BLADES OF GLORY

Figure skater/dancer David Liu revives ‘After All’

By Susan Reiter

Forget the sequins, cheesy music and revved-up human jumping beans you may associate with figure skating. Ice Theater of New York, long dedicated to developing skating as an art form through work with high-caliber choreographers, often from the dance world, regularly proves that there are far greater—and more expressive—options when blades meet the ice.

It was the superlative, groundbreaking British skater John Curry, a 1976 Olympic gold medallist, who first pushed skating into this territory. Elegant, expressive and visionary, he sought out major choreographers and boldly founded a skating troupe modeled on the lines of a repertory dance company. Shortly after his Olympic triumph, he fortuitously collaborated with the innovative Twyla Tharp. Her solo for Curry, After All, is a breathtakingly serene, fluent exploration of refined edgework and subtle musicality that highlighted his innate elegance and purity of line.

No one other than Curry (who died in 1994) has ever performed After All, which is set to three contrasting movements of an Albinoni’trumpet concerto. Now David Liu, an exemplary figure skater and dancer who has performed and choreographed with ITNY, is bringing it back to the ice. With a background that includes training at the School of American Ballet as well as competing for his native Taiwan at the Olympics, Liu performs and choreographs in both dance and skating troupes, and recently became ITNY’s co-artistic director, along with founder Moira North.

Liu recalls seeing Curry perform the solo—which, at seven minutes, is unusually extended for a skating piece. “I don’t think I really appreciated what he did.
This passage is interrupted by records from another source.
According to r2SCAN+U, hexagonal Cs2MgMnF6 (P-6m2) has a calculated E_g (direct) of 5.14 eV.
According to r2SCAN+rVV10, hexagonal KAgSe (P63/mmc) has a net magnetization of 0.00 μ_B/atom.
At the HSE06 level, defect stannite ZnIn2Se4 shows a calculated energy band gap of 1.79 eV. Experimentally, ZnIn2Se4 (I-42m) has a band gap of 1.82 eV (film, 293 K, optical absorption).
According to r2SCAN, rhombohedral Si3B3N7 (R3) has a ρ_calc of 3.37 g/cm3, an energy above the convex hull of competing phases of 354 meV/atom and an E_coh per atom of 6.06 eV per atom.
At the HSE06 level, TlLa2Cl7 (P1) shows a ΔE_f of -2.32 eV per atom.
According to r2SCAN+U+rVV10, tetragonal Rb2AgFeCl6 (I4/mmm) has a ΔE_f of -1.51 eV per atom.
According to r2SCAN, ScPdIn (P-62m) has a V/N of 19.3 Å3/atom.
According to PBE, ZrS2 (Pnnm) has a V/N of 22.9 Å3/atom.
According to r2SCAN, orthorhombic RbCr2H6F (Cmc21) has a ρ_calc of 2.52 g/cm3 and an E_coh per atom of 2.76 eV per atom.
According to r2SCAN+rVV10, trigonal YBiOSe2 (P-3m1) has a ΔE_f of -1.91 eV per atom.
At the r2SCAN level, orthorhombic EuCoAl3Si (Cmcm) shows a site magnetic moment (max.) of 6.64 μ_B, a J_s of 0.00 T, a modulus of the electron spin polarization P(E_F) of 0.0 % and a min(E_non-FM) − E_FM of -40.6 meV per magnetic atom.
According to r2SCAN, hexagonal Rh2GaPb (P63/mmc) has a shear modulus μ of 51 GPa and an elastic modulus of 136 GPa.
According to r2SCANh, monoclinic Rb2InH2(BH4) (P21/m) has a net magnetization of 0.00 μ_B/atom.
At the r2SCAN+rVV10 level, monoclinic KLaMnWO6 (P21/m) shows a V/N of 12.8 Å3/atom.
At the r2SCAN level, cubic NiAlSi (F-43m) shows a ρ_calc of 4.59 g/cm3, an energy above the convex hull of competing phases of -10 meV/atom, an E_coh per atom of 4.83 eV per atom and a total density of states (TDOS) at E_F of 0.33 per eV per atom.
According to HSE06, Cu2AuVS4 (P-42m) has a calculated energy band gap of 1.61 eV.
According to r2SCAN, triclinic Li2NbH7 (P1) has a calculated E_g (direct) of 3.87 eV.
According to PBE, cubic TmIn (Pm-3m) has a ΔE_f of -0.43 eV per atom.
At the r2SCAN+rVV10 level, tetragonal Cd3As2 (P42/nmc) shows a ρ_calc of 6.37 g/cm3, an energy above the convex hull of competing phases of 17 meV/atom, an E_coh per atom of 2.16 eV per atom and a total density of states (TDOS) at E_F of 0.00 per eV per atom. As measured, Cd3As2 (tetragonal, I41/acd) has a density of 6.25 g/cm³.
According to PBE, trigonal Li6TmIr2 (P-3m1) has a ρ_calc of 6.55 g/cm3, an energy above the convex hull of competing phases of 95 meV/atom and a total density of states (TDOS) at E_F of 0.23 per eV per atom.
At the r2SCAN level, rhombohedral Ir2Sn3Bi3 (R-3) shows a net magnetization of 0.00 μ_B/atom.
At the r2SCAN level, orthorhombic Ba4Fe4O11 (Cmmm) shows a net magnetization of 0.00 μ_B/atom.
According to HSE06+D3, tetragonal Cu2WSe4 (I-42m) has a net magnetization of 0.00 μ_B/atom.
At the r2SCAN+U level, TlCrF3 (C2221) shows a ΔE_f of -2.38 eV per atom.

The apparent simplicity of his skating, but how difficult it really is, to be that musical, shifting your weight, and always infusing your body with a certain presence and energy.” In contrast to competition skating, “where you’re just worried about the next element and making sure you’re going really fast, [After All] is not about striving, it’s more about being and experiencing the beautiful aspects of skating: the flow and the edging and all those things.”

ITNY’s program also features new work by Douglas Webster and Peter DiFalco, in whose Spanish-themed work Liu performs a solo, as well as pull, a premiere for six  skaters choreographed by Liu.

Nov. 1-3, Sky Rink at Chelsea Piers, Pier 61 (at 23rd St.), 212-929-5811; 7, $25.